For those not inclined toward celebrating the Day of the Dead, the notion of spirits walking the earth is met with fear and superstition. In my work, I’ve met many people who sensed a presence but were terrified that something from The Sixth Sense lurked in the dark corners of the living room. Some burned sage in a blind panic that something wicked their way comes, and others rushed to a priest to escape the fate of Linda Blair.

We tend to perceive the continued existence of the soul or consciousness as a perversion of the natural order: if something dead has arisen or if something is here and not in heaven, then something is very wrong with the world.

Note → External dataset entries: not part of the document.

Crystal & Symmetry & System & Theory & Result & lab value \\
\hline
Al$_{2}$B$_{4}$N$_{5}$As & P3m1 & at 3 GPa & PBE+D3(BJ) & lattice parameter a 2.581 Å; lattice parameter c 20.84 Å; crystal density 3.344 g/cm^3; average nearest-neighbor distance 1.677 Å; smallest first-neighbour distance of aluminum 1.825 Å; longest Al–neighbour distance in the first coordination sphere 2.266 Å & - \\
HgPbSeTe & P6$_{3}$mc & +1.6% biaxial strain in the (0001) plane & PBE+D3(BJ) & lattice parameter a 4.466 Å; lattice parameter c 16.58 Å; crystal density 7.126 g/cm^3; average nearest-neighbor distance 2.825 Å; smallest first-neighbour distance of selenium 2.623 Å; longest Se–neighbour distance in the first coordination sphere 2.623 Å & - \\
ordered CdSe$_{0.5}$Te$_{0.5}$ & P3m1 & - & r2SCAN meta-GGA & lattice parameter a 4.488 Å; lattice parameter c 7.344 Å; crystal density 5.592 g/cm^3; average nearest-neighbor distance 2.706 Å; smallest separation between any cadmium atom and another atom 2.659 Å & - \\
HfPtSe4 & P2/m & -0.8% biaxial strain in the (100) plane & PBE+D3(BJ) & lattice parameter a 5.923 Å; b 3.713 Å; lattice parameter c 6.061 Å; crystal density 8.596 g/cm^3; average nearest-neighbor distance 2.573 Å; smallest first-neighbour distance of platinum 2.542 Å & - \\
V$_{2}$Li$_{5}$F$_{13}$ & C2/m & - & PBE+U & lattice parameter a 10.71 Å; b 5.082 Å; lattice parameter c 7.843 Å; conventional unit cell angle β 97.60 ° & - \\
AgYOSe & R3m & at 8 GPa & DFT (PBEsol) & lattice parameter a 3.765 Å; lattice parameter c 16.21 Å; crystal density 7.302 g/cm^3; average nearest-neighbor distance 2.403 Å; smallest first-neighbour distance of yttrium 2.250 Å; longest Y–neighbour distance in the first coordination sphere 2.250 Å & - \\
NbSiC$_{2}$ & P6$_{3}$mc & at 8 GPa & DFT (PBE) & lattice parameter a 3.183 Å; lattice parameter c 10.89 Å; crystal density 5.038 g/cm^3; average nearest-neighbor distance 1.939 Å; smallest first-neighbour distance of niobium 2.031 Å; longest Nb–neighbour distance in the first coordination sphere 2.174 Å & - \\
IrPt3Si4 & Pm & - & DFT (PBE) & lattice parameter a 5.546 Å; b 3.617 Å; lattice parameter c 6.023 Å; crystal density 12.23 g/cm^3; average nearest-neighbor distance 2.426 Å; conventional unit cell angle β 90.36 ° & - \\
ordered PbS$_{0.5}$Se$_{0.5}$ & R$\bar{3}$m & at 2 GPa & DFT (PBE) & lattice parameter a 4.267 Å; lattice parameter c 20.90 Å; crystal density 7.942 g/cm^3; average nearest-neighbor distance 2.998 Å & - \\
ZnSiN$_{2}$ & R3m & +0.5% biaxial strain in the (0001) plane & DFT (PBE) & lattice parameter a 3.101 Å; lattice parameter c 15.65 Å; crystal density 4.642 g/cm^3; average nearest-neighbor distance 1.794 Å; smallest first-neighbour distance of silicon 1.660 Å; longest Si–neighbour distance in the first coordination sphere 1.660 Å & - \\
C1b SnPtMn & - & at 6 GPa & DFT (PBEsol) & lattice parameter a 6.027 Å; crystal density 11.19 g/cm^3; average nearest-neighbor distance 2.610 Å; smallest first-neighbour distance of platinum 2.610 Å; longest Pt–neighbour distance in the first coordination sphere 2.610 Å; volume change -4.416 % & SnPtMn (cubic half-Heusler, F-43m) at ambient pressure: a = 6.25 Å (300 K, powder XRD) \\
T′-phase CuO4Pr2 & - & +2.4% isotropic strain within the (001) plane & DFT (PBE) & lattice parameter a 4.066 Å; lattice parameter c 11.78 Å; crystal density 6.982 g/cm^3; average nearest-neighbor distance 2.225 Å; smallest first-neighbour distance of copper 2.033 Å; longest Cu–neighbour distance in the first coordination sphere 2.033 Å & unstrained CuO4Pr2 (I4/mmm): a = 3.961, c = 12.22 Å (298 K, powder XRD) \\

Simulation summary

- Fe$_{3}$Rh (Fm$\bar{3}$m, no. 225): r²SCAN ΔE$_{f}$ -0.14 eV atom⁻¹
- MgAgCd (I4mm, no. 107): GGA-PBEsol ΔE$_{f}$ -0.17 eV atom⁻¹
- L12 ThRh$_{3}$: r²SCAN ΔE$_{f}$ -0.73 eV atom⁻¹ [measured: formation enthalpy = -321.7 kJ/mol (cubic, 298 K)]
- La$_{2}$YbRh$_{2}$ (Cmmm, no. 65): r²SCAN ΔE$_{f}$ -0.62 eV atom⁻¹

bismuth manganese selenide BiMnSe3 (space group P21/m), (100) face, 12.0 Å slab / DFT-r2SCAN / net magnetization: 0.80 μB/atom
EuHg intermetallic (space group Pm-3m), (110) face, 10.7 Å slab / DFT-PBEsol / net magnetization: 3.55 μB/atom
FePt4Pd intermetallic (space group P4/mmm), (110) face, 5.8 Å slab / DFT-HSE06 / net magnetization: 0.79 μB/atom
RuCoNi2 intermetallic (space group P-6m2) / DFT-PBEsol / net magnetization: 0.66 μB/atom
CoPtPdNi intermetallic (space group I-4m2) / vdW-DF-cx / net magnetization: 0.80 μB/atom
PtNi3 intermetallic (space group R-3m), (11-20) face, 6.5 Å slab / DFT-PBEsol / net magnetization: 0.64 μB/atom
yttrium vanadium germanide YVGe (space group P4/nmm), (001) face, 7.6 Å slab / DFT-r2SCAN (remark: doubtful) / net magnetization: 0.02 μB/atom
magnesium yttrium selenide MgY2Se3, (001) surface slab, around 9 Å in thickness, indices relative to the ordered structure's axes, outermost Y exchanged for Dy / PBEsol+U / net magnetization: 1.49 μB/atom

Within GGA-PBEsol, Al3Cu3Ag (I4mm) is found to have a volume of 13.6 Å³/atom.
As measured, unstrained SiO2 (P3221) has a volume of 12.55 Å³/atom (diffraction). SiO2 (P21/c) (-0.75% biaxial strain in the (100) plane) was studied in r²SCAN, where its volume equals 15.7 Å³/atom.
Within optB88-vdW, HgPtVLi (F-43m) is found to have a volume of 15.7 Å³/atom.
MoPt3 (Pm-3m) was studied in GGA-PBEsol, where its volume equals 15.1 Å³/atom.
cesium hexafluoroiodate(V) (R-3m) was studied in LDA, where its volume equals 17.9 Å³/atom.
Within r2SCAN+rVV10, CrW2Te4Se2 (P3m1) (FM) is found to have a volume of 24.8 Å³/atom.
stannite ZnCu2SiTe4 (I-42m) ((001) biaxial strain, ε = +2.4%) was studied in SevenNet-l3i5 (machine-learned potential), where its volume equals 27.6 Å³/atom.
Na2GeN2 (C2/m) was studied in HSE06, where its volume equals 16.5 Å³/atom.
Within LAK, AgI3 (R-3m) is found to have a volume of 42.2 Å³/atom.
Within PET-OMat-S (machine-learned potential), CdMg3GeO6 (R3m) is found to have a volume of 12.8 Å³/atom.
GaAlAu4Y6 (Fmmm) was studied in PET-OMat-S (machine-learned potential), where its volume equals 23.4 Å³/atom.
Within HSE06, W3Ti2Ta3 (Immm) (ε_[001] = -1.6%, uniaxial) is found to have a volume of 16.8 Å³/atom.
Au3RuLa4 (Pmm2) was studied in r²SCAN, where its volume equals 26.7 Å³/atom.
Mg3PN3 (P63/mmc) (at p = 1.5 GPa) was studied in HSE06, where its volume equals 12.7 Å³/atom.
Pb5Ge2Sn3 (Imm2) was studied in r²SCAN, where its volume equals 35.9 Å³/atom.
When NaCl (Fm-3m) is measured, the volume is 22.43 Å³/atom (diffraction). Within GGA-PBEsol, sodium chloride (R3m) is found to have a volume of 29.3 Å³/atom.
Within HSEsol, Au2Cs4PSb (Amm2) is found to have a volume of 37.3 Å³/atom.
Within r²SCAN, Ru2RhNi2Pt5 (R-3m) is found to have a volume of 14.2 Å³/atom.
In the lab, unstrained Y2O3 (Ia-3) shows a volume of 14.87 Å³/atom (diffraction). Within HSE06, A-type yttrium oxide (P-3m1) (ε_[11-20] = -1%, uniaxial) is found to have a volume of 13.4 Å³/atom.
Sc2TeN (P4/mmm) was studied in r2SCAN-L, where its volume equals 19.0 Å³/atom.
Within PET-MAD-S 1.6 (machine-learned potential), AlIn2N3 (P3m1) (ε_[0001] = +1.5%, uniaxial) is found to have a volume of 13.9 Å³/atom.
Within PBEsol+D3(BJ), RbCuF6 (R-3) is found to have a volume of 13.9 Å³/atom.
Co3CuO (Pm-3m) was studied in r²SCAN, where its volume equals 10.5 Å³/atom.
Within GGA-PBEsol, MnV2 (I4/mmm) is found to have a volume of 11.9 Å³/atom.
When BiSBr (Pnma) is measured, the volume is 26.00 Å³/atom (diffraction). demicheleite-(Br) (BiSBr) (Pnma) was studied in PET-MAD-S 1.6+D3(BJ) (machine-learned potential), where its volume equals 27.5 Å³/atom.
K3CsS2 (I-42d) was studied in HSE06, where its volume equals 37.2 Å³/atom.
Within HSE06, Zn2Hg3S5 (I-4m2) (ε_[001] = +0.5%, uniaxial) is found to have a volume of 23.5 Å³/atom.
Ga3AlN3P (R3m) was studied in r²SCAN, where its volume equals 13.2 Å³/atom.
PtFeSi (P63/mmc) was studied in r²SCAN, where its volume equals 13.4 Å³/atom.
CN (P-6m2) was studied in MS-PBEl, where its volume equals 6.1 Å³/atom.
Ni7Sn (P-6m2) (-3.6% biaxial strain in the (0001) plane) was studied in SevenNet-0 (machine-learned potential), where its volume equals 11.3 Å³/atom.
Within r²SCAN, Ag2KRbCl6 (P-1) (at p = 8 GPa) is found to have a volume of 22.0 Å³/atom.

Given the American discomfort with death, it is ironic that Spiritualism emerged out of the New York Protestant community in the mid-1800s, before the notion of communicating with the dead was considered the pathway to demonic possession or insane delusion. Espousing the belief that death is not the end and that communication with the spirits of the deceased is possible, Spiritualism swept through the Capitol and administrations from Lincoln to Coolidge. It influenced men of letters and men of science, such as evolutionist Alfred Russel Wallace, Thomas Edison, and Carl Jung, before being destroyed in a maelstrom of opportunists, frauds, and parlor tricksters.

With it went all hope of mainstream acceptance of the survival of consciousness. Discussion became derision, and open-minded scientific study became tantamount to career suicide. Nevertheless, scientists such as Dr. Raymond Moody (1975) and Dr. Eben Alexander (2012) have since provided compelling evidence for survival of consciousness through near death experiences. Dr. Ian Stevenson (1980) produced persuasive case studies on reincarnation, while Bill and Judy Guggenheim (1997) and Dr. Lou LaGrand (2008) compiled an extensive collection of accounts of people experiencing after death communication with loved ones.

In 1999, The Rev. Gino Concetti, chief theological commentator for the Vatican newspaper, went so far as to say that “communication is possible between those who live on this earth and those who live in a state of eternal repose.” After all, the communion (and communication) of saints is a central tenet of Catholicism.

Nevertheless, in our scientific reductionist culture, which the Dalai Lama says perceives absence of evidence as evidence of absence, achieving widespread acceptance of survival would take a miracle. But voices are increasingly making the case for consciousness not being an emergent property of the brain and thus not ceasing to exist when the brain dies.

Perhaps some day, our consciousness will expand beyond what we think we know, and we will realize that sensing the spirits of the dearly departed is a natural state of being, both here and in the hereafter. Perhaps, these visits will be accepted as comforting as we shift from the assumption that something is perverted (either with the world or our sanity) to an acceptance that our loved ones are alive in spirit and have dropped in to say, “I’m here, and I love you.”

Ultimately, the message of the ancients, of religions, and increasingly of men of science is one of hope––the hope that neither we nor love ever die and that we continue to have a relationship with those who have passed from this world. In this, we can transcend our smallness and see our connection to each other, to all things, and to something far greater than ourselves.

In the meantime, let us paint our faces and dance in the streets. Let us welcome the living and the dead with open arms and open hearts, and let us celebrate, at least for one day, the triumph of life over death.